*EXERCISE INSTRUCTIONS:*
Use the notebook code on Tacoma business licenses to answer these short questions.
(a) What is the name of the CSV file that is read into the dataframe?
(b) What is the latest business open date that the filter keeps?
(c) What value replaces a ZIP code that contains any characters?

*EXCERPTED TEXT:*
In [1]:
# Load packages.
import numpy as np
import pandas as pd
import datetime
import matplotlib.pyplot as plt   
%matplotlib inline  
In [2]:
# Read data into pandas dataframe.
bl = pd.read_csv('TACOMA_BUSINESS_LICENSE.csv')
In [3]:
# Convert date to datetime format.
bl['BUSINESS OPEN DATE'] = pd.to_datetime(bl['BUSINESS OPEN DATE'])
In [4]:
# Remove businesses with open date after "today".
bl = bl[bl['BUSINESS OPEN DATE'] <='2017-05-04']
In [5]:
tacoma_zip_codes = [98402, 98403, 98404,  98405, 98406, 98407, 
                    98408, 98409, 98418, 98421, 98422, 98465]
In [6]:
# Clean up ZIP code data.
# Remove extra numbers after first 5 digits and remove non-numeric ZIP codes.
bl['ZIP CODE 5 string'] = bl['ZIP CODE'].str[:5]
# If zip code contains any characters, replace it with 00000
bl.loc[bl['ZIP CODE 5 string'].str.contains('[a-zA-Z]'), 'ZIP CODE 5 string']  = '00000' 
# Create another zip code column that has integer format.
bl['ZIP CODE 5 int'] = bl['ZIP CODE 5 string'].astype(int)

*RECORDED DATA:*

{"formula": "BeIrSbS2", "sg": "Pca21", "case": "Ir vacancy", "xc": "ML-r2SCAN+rVV10 with HSE06 band edges", "remark": "further charges may be stable", "ε(+1/0) − E_v [eV]": 0.50}
{"formula": "Ga₄In₄S₁₇Zn₅", "sg": "I4̄, no. 82", "case": "substitutional P impurity at the S site", "xc": "an ML model of the study of a defect (r2SCAN+rVV10, against HSE06's band edges)", "remark": "further charges may be stable", "mid-gap defect formation energy in the most favourable chemical-potential limit [eV]": 1.23}
{"formula": "Ca₅Ge₂Sc(001) surface", "sg": "I4/mcm, no. 140", "xc": "ML-r2SCAN+rVV10", "work function φ [eV]": 3.37}
{"formula": "amorphous La54Fe34B12", "xc": "ML-r²SCAN", "remark": "a learned potential made the glass", "material density [g/cm^3]": 6.29}
{"formula": "GaHfO₃", "sg": "Fmmm, no. 69", "xc": "ML-HSE06", "electronic part of the relative permittivity (ε_el)": 4.17}
{"formula": "Co₂Cu₃Ni", "sg": "P2₁/m, no. 11", "xc": "ML-r²SCAN", "shear modulus [GPa]": 72}
{"formula": "H₂Ru₂Th(111) surface", "sg": "Fddd, no. 70", "xc": "ML-r²SCAN", "E_surf [J m-2]": 1.29}
{"formula": "junction between In₀.₂₅Ga₀.₇₅As₀.₀₆₂₅Sb₀.₉₃₇₅ and In₀.₂₅Al₀.₇₅Sb, strained to GaSb (001)", "xc": "ML-HSE06 + spin-orbit coupling", "remark": "this method failed a lab check", "conduction band step from the first layer to the second layer [eV]": 0.62}
{"formula": "In₂O₆W(101̄0) surface", "sg": "P321, no. 150", "case": "from the bulk band edges", "xc": "ML-r²SCAN", "VBM depth below vacuum [eV]": 8.16}
{"formula": "a-Si₂₆.₅Ta₄.₉La₁.₃O₆₇.₃", "xc": "an ML model of a learned potential", "mass density ρ_m [g/cm^3]": 3.07}
{"formula": "IrO₂ (100) deposited on CuScO₂ (112̄0), coincidence cell 2", "xc": "ML-r2SCAN+rVV10 with HSE06 band edges", "remark": "this method failed a lab check", "Schottky barrier Φ_n [eV]": 2.69}
{"formula": "SiO₂/HfO₂ (amorphous, dipole layer: Ga oxide, cation dose: 3.6×10¹⁴/cm²)", "xc": "ML-r²SCAN", "remark": "a learned potential made the glass; this method failed a lab check; the HfO2 is largely crystalline", "gate threshold voltage shift [V]": 0.134}
{"formula": "amorphous Nb95Ti5 oxide", "xc": "ML-r2SCAN with HSE06's shift", "remark": "a learned potential made the glass; this method failed a lab check", "estimated optical band gap (Tauc) [eV]": 4.13}
{"formula": "La₂Ni₂Se₃Y", "sg": "P3m1, no. 156", "xc": "ML-r²SCAN", "bulk modulus K [GPa]": 80}
{"formula": "C₈H₇NO₄S", "sg": "P1̄, no. 2", "case": "O self-interstitial", "xc": "ML-DD-RSH-CAM", "remark": "further charges may be stable", "acceptor ionization energy (0/-1) [eV]": 3.54}
{"formula": "amorphous germanium-tellurium-selenium (30 at.% Ge, 21 at.% Te and 49 at.% Se)", "xc": "ML-HSE06", "remark": "a learned potential made the glass", "estimated band gap E_g excluding band-tail states [eV]": 1.83}
{"formula": "CoFe₃P₃Ru₂", "sg": "Pnma, no. 62", "xc": "ML-r²SCAN", "shear modulus [GPa]": 90}
{"formula": "KAg2ScI6", "sg": "R3", "case": "(0001) surface", "xc": "ML-r2SCAN+rVV10", "E_surf [J m-2]": 0.16}
{"formula": "ScGaGe", "sg": "Cmcm", "xc": "ML-PBEsol", "shear modulus [GPa]": 51}
{"formula": "Dy3CoGe3", "sg": "C2/m", "case": "(001) surface", "xc": "ML-r²SCAN", "work function φ [eV]": 3.00}
{"formula": "SbTeY₂(101̄1) surface", "sg": "P6₃/mmc, no. 194", "xc": "ML-r²SCAN", "work function φ [eV]": 3.29}
{"formula": "Au₂B₂S₃Se", "sg": "C2, no. 5", "case": "carriers: holes", "xc": "ML-HSE06 with spin-orbit coupling where it matters, averaged at 300 K, over all directions", "average hole effective mass (HSE06) [m₀]": 0.64}
{"formula": "amorphous Sn47In35Hf18 oxide", "xc": "ML-r2SCAN+rVV10", "remark": "a learned potential made the glass", "material density [g/cm^3]": 7.21}
{"formula": "SbSe₃Tl₃(101̄1) surface", "sg": "R3m, no. 160", "xc": "ML-r2SCAN+rVV10", "E_surf [J m-2]": 0.32}
{"formula": "Ba₄I₃Si", "sg": "P2/c, no. 13", "xc": "ML-r2SCAN+rVV10", "E_form [eV per atom]": -1.38}
{"formula": "amorphous arsenic-antimony-tellurium-selenium (24 at.% As, 7 at.% Sb, 61 at.% Te and 8 at.% Se)", "xc": "ML-r2SCAN+D3", "remark": "a learned potential made the glass", "estimated band gap E_g excluding band-tail states [eV]": 0.98}
{"formula": "K₂O₄PbZn(111̄) surface", "sg": "P2/c, no. 13", "xc": "ML-r²SCAN", "VBM depth below vacuum [eV]": 4.32}
{"formula": "junction between Cd₀.₄₃₇₅Mg₀.₅₆₂₅S₀.₉₃₇₅Se₀.₀₆₂₅ and In₀.₃₁₂₅Al₀.₆₈₇₅As, strained to InP (001)", "xc": "ML-HSE06 + spin-orbit coupling", "remark": "this method failed a lab check", "valence band step from the second layer to the first layer [eV]": -1.56}
{"formula": "N₄₈UW₂₃", "sg": "C222, no. 21", "xc": "ML-r²SCAN", "hole effective mass m_h* [m₀]": 2.03}
{"formula": "amorphous Ni58Al42 oxide", "xc": "ML-r2SCAN with HSE06's shift", "remark": "a learned potential made the glass; this method failed a lab check", "estimated optical band gap (Tauc) [eV]": 4.23}
{"formula": "Cl₆Fe₂ILiRb₂", "sg": "P3̄m1, no. 164", "xc": "ML-r2SCAN+rVV10", "hole effective mass m_h* [m₀]": 8.2}
{"formula": "P63/mmc Ta2GaC(0001) on Pm-3m KZnF3(100)", "xc": "ML-r2SCAN+rVV10 with HSE06 band edges", "remark": "this method failed a lab check", "Schottky barrier Φ_n [eV]": 1.91}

*SOLUTION FOR THIS PROBLEM:*
(a) TACOMA_BUSINESS_LICENSE.csv
(b) 2017-05-04
(c) 00000